In the piece on competition in fibre-to-the-premise networks, what does offering dark fibres straight from the frame at the central office let service providers offer?

■ **EXTRACT**:
━━━━━━━━━━

There is a real issue with fibre-to-the-premise projects that the level of investment and service opportunity is such that it makes almost no commercial sense to compete in the first mile. With an effective natural monopoly, especially in rural areas, it is essential that forms of competition are enforced and the monopoly regulated. With the market for next generation services beginning to emerge in the UK, now is the time to ensure the right regulatory models are in place - before the build-out begins in earnest.

This short piece looks at what models are necessary to ensure contested and open next Generation networks.  

Models for competition

There are four key levels at which competition can be encouraged and for a truly open market, the more levels of competition the better for both subscribers individually and for the wider economy. Those levels are:

• Network element - a dark fibre
• Optical - a reserved wavelength
• Data-link - a reserved PPP tunnel
• Physical - a reserved VLAN

Each of these layers has its own characteristics, which in some case may make then uneconomic to offer today.

Network Element

Offering dark fibres straight from the frame at the central office permits service providers to offer both their choice of services but also the access technology, CPE, and speed - it generates technological competition in the first mile, preventing a situation occurring as it has has with copper in the first mile where the incumbent dictates the technology, making decisions based on retaining market share at the lowest investment level.

━━━━━━━━━━

■ **DATA**:
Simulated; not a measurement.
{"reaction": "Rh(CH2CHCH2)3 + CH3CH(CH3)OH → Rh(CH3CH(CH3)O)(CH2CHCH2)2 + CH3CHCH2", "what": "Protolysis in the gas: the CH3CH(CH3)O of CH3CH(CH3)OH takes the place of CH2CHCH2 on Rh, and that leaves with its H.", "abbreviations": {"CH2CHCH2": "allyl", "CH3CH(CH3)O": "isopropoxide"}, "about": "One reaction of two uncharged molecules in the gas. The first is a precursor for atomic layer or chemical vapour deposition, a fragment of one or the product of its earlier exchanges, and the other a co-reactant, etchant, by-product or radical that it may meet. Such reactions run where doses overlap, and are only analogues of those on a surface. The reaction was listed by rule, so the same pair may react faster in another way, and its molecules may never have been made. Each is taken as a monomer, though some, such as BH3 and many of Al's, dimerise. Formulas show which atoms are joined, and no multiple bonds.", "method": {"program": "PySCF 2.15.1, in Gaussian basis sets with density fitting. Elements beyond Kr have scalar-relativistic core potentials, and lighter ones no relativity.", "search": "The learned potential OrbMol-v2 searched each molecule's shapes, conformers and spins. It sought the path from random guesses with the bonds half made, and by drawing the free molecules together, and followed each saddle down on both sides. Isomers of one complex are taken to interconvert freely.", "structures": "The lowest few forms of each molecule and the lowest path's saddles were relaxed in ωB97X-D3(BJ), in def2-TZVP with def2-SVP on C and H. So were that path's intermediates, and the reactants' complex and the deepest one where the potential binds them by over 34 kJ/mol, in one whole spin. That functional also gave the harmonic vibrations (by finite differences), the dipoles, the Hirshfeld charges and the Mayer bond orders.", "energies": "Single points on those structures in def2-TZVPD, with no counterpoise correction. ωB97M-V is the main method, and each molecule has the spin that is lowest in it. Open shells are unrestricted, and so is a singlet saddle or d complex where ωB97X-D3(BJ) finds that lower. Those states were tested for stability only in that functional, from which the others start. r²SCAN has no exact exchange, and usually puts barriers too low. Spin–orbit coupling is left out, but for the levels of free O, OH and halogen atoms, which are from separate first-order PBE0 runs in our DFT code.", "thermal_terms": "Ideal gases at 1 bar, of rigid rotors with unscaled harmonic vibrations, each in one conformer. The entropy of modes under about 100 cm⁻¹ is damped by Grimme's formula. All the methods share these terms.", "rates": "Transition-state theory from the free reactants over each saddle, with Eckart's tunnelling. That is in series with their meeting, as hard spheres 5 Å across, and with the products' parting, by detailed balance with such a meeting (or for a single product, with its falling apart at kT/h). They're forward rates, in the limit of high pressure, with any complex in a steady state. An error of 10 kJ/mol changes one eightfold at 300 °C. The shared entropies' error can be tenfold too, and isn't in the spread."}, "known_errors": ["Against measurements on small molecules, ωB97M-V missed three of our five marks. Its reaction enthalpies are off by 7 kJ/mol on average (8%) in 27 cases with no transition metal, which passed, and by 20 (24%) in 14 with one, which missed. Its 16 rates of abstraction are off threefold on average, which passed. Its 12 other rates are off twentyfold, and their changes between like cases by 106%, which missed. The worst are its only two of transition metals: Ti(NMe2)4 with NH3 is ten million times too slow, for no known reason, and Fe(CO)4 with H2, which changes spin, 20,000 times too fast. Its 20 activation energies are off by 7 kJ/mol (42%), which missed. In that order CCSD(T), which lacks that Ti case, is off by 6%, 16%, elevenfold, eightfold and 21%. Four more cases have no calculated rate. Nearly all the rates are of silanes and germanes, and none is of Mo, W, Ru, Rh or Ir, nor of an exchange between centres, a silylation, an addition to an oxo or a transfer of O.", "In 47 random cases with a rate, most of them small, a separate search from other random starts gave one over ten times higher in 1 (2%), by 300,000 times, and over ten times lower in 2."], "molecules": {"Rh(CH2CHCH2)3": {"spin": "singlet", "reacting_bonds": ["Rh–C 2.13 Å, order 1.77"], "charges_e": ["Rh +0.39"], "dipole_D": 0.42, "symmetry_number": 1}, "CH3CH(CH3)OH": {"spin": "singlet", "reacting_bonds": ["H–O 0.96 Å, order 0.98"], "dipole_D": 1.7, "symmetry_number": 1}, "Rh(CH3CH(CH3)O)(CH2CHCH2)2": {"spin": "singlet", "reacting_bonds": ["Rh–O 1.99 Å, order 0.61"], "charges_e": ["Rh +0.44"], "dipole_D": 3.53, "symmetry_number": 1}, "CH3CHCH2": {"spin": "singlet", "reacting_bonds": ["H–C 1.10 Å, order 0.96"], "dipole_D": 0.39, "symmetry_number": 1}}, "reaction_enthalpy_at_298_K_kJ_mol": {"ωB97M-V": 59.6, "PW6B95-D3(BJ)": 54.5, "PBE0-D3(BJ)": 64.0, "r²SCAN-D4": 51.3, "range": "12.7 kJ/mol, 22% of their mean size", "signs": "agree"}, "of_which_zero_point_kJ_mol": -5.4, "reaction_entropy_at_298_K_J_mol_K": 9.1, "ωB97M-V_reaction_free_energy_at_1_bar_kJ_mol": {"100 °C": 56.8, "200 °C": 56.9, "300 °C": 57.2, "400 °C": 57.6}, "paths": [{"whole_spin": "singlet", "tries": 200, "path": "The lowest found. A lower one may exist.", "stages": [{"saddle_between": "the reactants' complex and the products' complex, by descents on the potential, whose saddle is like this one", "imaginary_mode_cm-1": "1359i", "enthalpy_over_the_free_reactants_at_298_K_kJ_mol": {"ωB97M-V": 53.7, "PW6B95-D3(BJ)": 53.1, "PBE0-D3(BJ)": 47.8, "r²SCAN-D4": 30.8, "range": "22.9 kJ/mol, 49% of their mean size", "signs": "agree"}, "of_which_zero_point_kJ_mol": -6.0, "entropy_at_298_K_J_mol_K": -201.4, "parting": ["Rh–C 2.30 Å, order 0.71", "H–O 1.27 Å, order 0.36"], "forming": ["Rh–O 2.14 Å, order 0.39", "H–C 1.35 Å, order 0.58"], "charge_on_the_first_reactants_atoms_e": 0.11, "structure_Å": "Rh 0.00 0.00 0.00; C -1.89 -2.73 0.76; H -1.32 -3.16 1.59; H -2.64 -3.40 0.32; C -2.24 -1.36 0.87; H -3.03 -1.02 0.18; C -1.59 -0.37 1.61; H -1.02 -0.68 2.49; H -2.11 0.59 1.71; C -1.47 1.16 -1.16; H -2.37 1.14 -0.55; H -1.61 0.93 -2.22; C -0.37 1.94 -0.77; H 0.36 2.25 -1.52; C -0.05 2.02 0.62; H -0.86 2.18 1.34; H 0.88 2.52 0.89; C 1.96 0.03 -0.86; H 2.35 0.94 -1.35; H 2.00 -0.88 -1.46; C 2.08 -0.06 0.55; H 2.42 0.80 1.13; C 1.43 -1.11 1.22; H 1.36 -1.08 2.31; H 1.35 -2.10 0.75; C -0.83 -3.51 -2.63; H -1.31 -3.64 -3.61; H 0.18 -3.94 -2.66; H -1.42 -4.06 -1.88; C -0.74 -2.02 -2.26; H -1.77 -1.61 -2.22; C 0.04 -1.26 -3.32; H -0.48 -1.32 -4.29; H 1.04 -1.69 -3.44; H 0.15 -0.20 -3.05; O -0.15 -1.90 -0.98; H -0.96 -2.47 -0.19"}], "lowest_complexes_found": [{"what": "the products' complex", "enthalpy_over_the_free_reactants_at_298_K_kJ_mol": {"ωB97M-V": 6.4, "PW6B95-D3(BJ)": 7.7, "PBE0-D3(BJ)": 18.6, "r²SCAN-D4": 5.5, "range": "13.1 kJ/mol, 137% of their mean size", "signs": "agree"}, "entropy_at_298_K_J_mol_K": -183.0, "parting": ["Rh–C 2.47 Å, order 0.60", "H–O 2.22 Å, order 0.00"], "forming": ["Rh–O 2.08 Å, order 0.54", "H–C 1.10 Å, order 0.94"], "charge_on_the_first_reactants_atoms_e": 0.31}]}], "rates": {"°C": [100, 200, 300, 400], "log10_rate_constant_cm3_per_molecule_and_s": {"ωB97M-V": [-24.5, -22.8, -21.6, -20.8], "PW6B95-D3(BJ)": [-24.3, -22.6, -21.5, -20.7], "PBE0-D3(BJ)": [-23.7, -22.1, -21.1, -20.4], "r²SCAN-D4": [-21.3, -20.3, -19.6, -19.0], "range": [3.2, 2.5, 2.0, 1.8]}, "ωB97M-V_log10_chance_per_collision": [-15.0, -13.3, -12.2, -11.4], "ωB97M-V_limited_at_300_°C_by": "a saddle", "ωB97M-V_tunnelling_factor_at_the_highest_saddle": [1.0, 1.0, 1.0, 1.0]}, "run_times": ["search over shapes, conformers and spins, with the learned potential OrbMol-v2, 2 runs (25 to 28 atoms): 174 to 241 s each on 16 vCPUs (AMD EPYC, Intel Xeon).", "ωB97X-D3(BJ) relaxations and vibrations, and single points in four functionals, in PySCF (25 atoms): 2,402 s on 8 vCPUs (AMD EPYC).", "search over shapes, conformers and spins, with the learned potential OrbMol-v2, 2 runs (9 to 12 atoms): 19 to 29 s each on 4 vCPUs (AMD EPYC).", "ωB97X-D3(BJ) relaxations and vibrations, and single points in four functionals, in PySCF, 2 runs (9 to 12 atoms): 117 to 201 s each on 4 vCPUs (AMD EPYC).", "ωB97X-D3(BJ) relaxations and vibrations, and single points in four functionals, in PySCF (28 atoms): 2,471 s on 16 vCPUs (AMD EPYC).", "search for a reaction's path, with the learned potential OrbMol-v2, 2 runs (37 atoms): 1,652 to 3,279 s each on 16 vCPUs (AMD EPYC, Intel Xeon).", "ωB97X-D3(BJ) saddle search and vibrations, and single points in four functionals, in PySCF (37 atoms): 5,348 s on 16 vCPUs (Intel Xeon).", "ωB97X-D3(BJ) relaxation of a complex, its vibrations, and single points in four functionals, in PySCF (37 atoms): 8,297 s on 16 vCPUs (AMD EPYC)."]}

━━━━━━━━━━

■ **REPLY TO THE EXERCISE**: Their choice of services as well as the access technology, CPE, and speed.